Shining city lights, beautiful parks and welcoming citizens, whatever you look for in a city when deciding your travel plans, the capital and largest city of Belgium has it all and then some. Housing the European Parliament and many other headquarters for international enterprises, Brussels is also the de facto capital of the European Union and the headquarter for the North Atlantic Treaty Organisation or NATO. After the vote for Brexit and the impending exit of the United Kingdom from the European Union, many eyes are also looking to Brussels and the various proposed meetings which draw out the exit plan and decide the fate of so many.

All politics aside, Brussels is a city which also boasts one of the highest numbers of visitors per year and with the security situation stabilising after the devastating bombings of March 22, 2016, people are regaining confidence in choosing Brussels as a holiday destination. We look at some of the factors to consider while looking at Brussels as your destination.
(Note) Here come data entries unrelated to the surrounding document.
Values from experiment

Experiment gives LaAu2Bi (P63/mmc, hexagonal P63/mmc, 296 K) a unit cell of a = 4.91 Å, c = 9.42 Å.

Experiments find that Sr9Ce2Ti12O36 (R-3c, ceramic, trigonal tilted perovskite, A-site deficient, hexagonal setting, 300 K) has a unit cell of a = 5.51 Å, c = 13.5 Å.

Experiment gives TaFe1.9V0.1 (P63/mmc) a unit cell of a = 4.84 Å, c = 7.89 Å.

Experiment gives BaNaBi (P-62m) a unit cell of a = 8.59 Å, c = 5.09 Å.

Experiments find that RbAlBP2HO9 (P21/c, 295 K) has a unit cell of 11.8 Å³ per atom.

Experiments find that Mo0.7Ta0.3S2 (P63/mmc) has a unit cell of a = 3.21 Å, c = 12.17 Å.

Experiment gives YPd2Sn (Fm-3m, polycrystal) a unit cell of a = 6.72 Å.

Experiment gives Yb0.94Fe4Sb12.07 (Im-3) a unit cell of a = 9.16 Å.

Experiment gives Fe7C3 (Pbca, orthorhombic, Pbca setting, 300 K) a unit cell of a = 11.98 Å, b = 4.52 Å, c = 13.77 Å.

Experiment gives Sr2MgSi2O7 (P-421m, 293 K) a unit cell of a = 8.01 Å, c = 5.16 Å, 13.8 Å³ per atom.

Experiment gives Sb2IrC3O3F13 (P-1, 103 K) a unit cell of 15.8 Å³ per atom.

Experiment gives KOsF6 (R-3) a unit cell of a = 7.49 Å, c = 7.49 Å, 15.1 Å³ per atom.

Experiments find that FeCr2S4 (Fd-3m, powder, cubic spinel, 15 K) has a unit cell of a = 9.98 Å.

Experiment gives SrYbCuS3 (Cmcm, powder) a unit cell of a = 3.91 Å, b = 12.96 Å, c = 10.03 Å.

Experiment gives SrTi0.7Mn0.3O3 (Pm-3m) a unit cell of a = 3.88 Å.

Experiment gives Na2Ir0.8Ru0.2O3 (C2/m) a unit cell of a = 5.42 Å, b = 9.38 Å, c = 5.64 Å.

What is the bandgap of titanium trisulphide (TiS3)? It is about 1.07 eV.

The accepted value for the bandgap of Ce4Si3S12 is approximately 2.38 eV.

K3Al(OH)6Mo6O18(H2O)7 (1s, relative to C 1s = 285 eV, sample preheated to 100 C in spectrometer, may be partly dehydrated, for O) by measurement -> core-level binding energy 531.1 eV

| Crystal | Band gap (eV) |
|---|---|
| LaB4 | 0 |
| LaCrSb3 | 0 |
| AgLaSiS4 (P21/c) | 3.33 |
| La3Pt4 | 0 |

Change in language and culture

What a lot of visitors fear when making plans to visit a foreign country in Europe is the tumultuous change in culture, and especially with countries where non-English languages are dominant, they can indicate a difficult daily life if the visitor does not speak the local languages. However with Brussels, this is not a problem at all, while French and Flemish are still the dominant languages, Brussels has grown rapidly as an international city and the English language is at the core of that development.

Most businesses interacting with foreign visitors have realised this and set up their organisations as such.

While the city of Brussels will allow you to stick to the English language, the dominant French and Flemish languages have impacted more than just the literature, this can be observed in the various cultural indicators in and around Brussels, such as the Royal Museums which host an extensive collection of artworks from Flemish painters.

Most, if not all of the public tourist centres also have employees or volunteers who are capable of speaking in the English language.

The core of the city

At its core, Belgium is not just a city built on Belgian pride and culture, but also a city which embraces the modern wonders of science and architecture. The modern transportation systems, the city wide public internet systems and the many scientific and research institutions are all indicators that Brussels is truly a capital city fit for the current century of modernization.

Monuments like the Atomium, established in 1958, showcase the groundwork for all the current advancements in Belgium.

It would be no surprise to anyone if a United Kingdom exit from Europe further empowers Brussels to grow on as a leading European capital city built on an amalgamation of strong culture and science. The next decade only promises to attract more and more visitors to Brussels and the city has shown that it is more than ready and eager to host people from all around the world.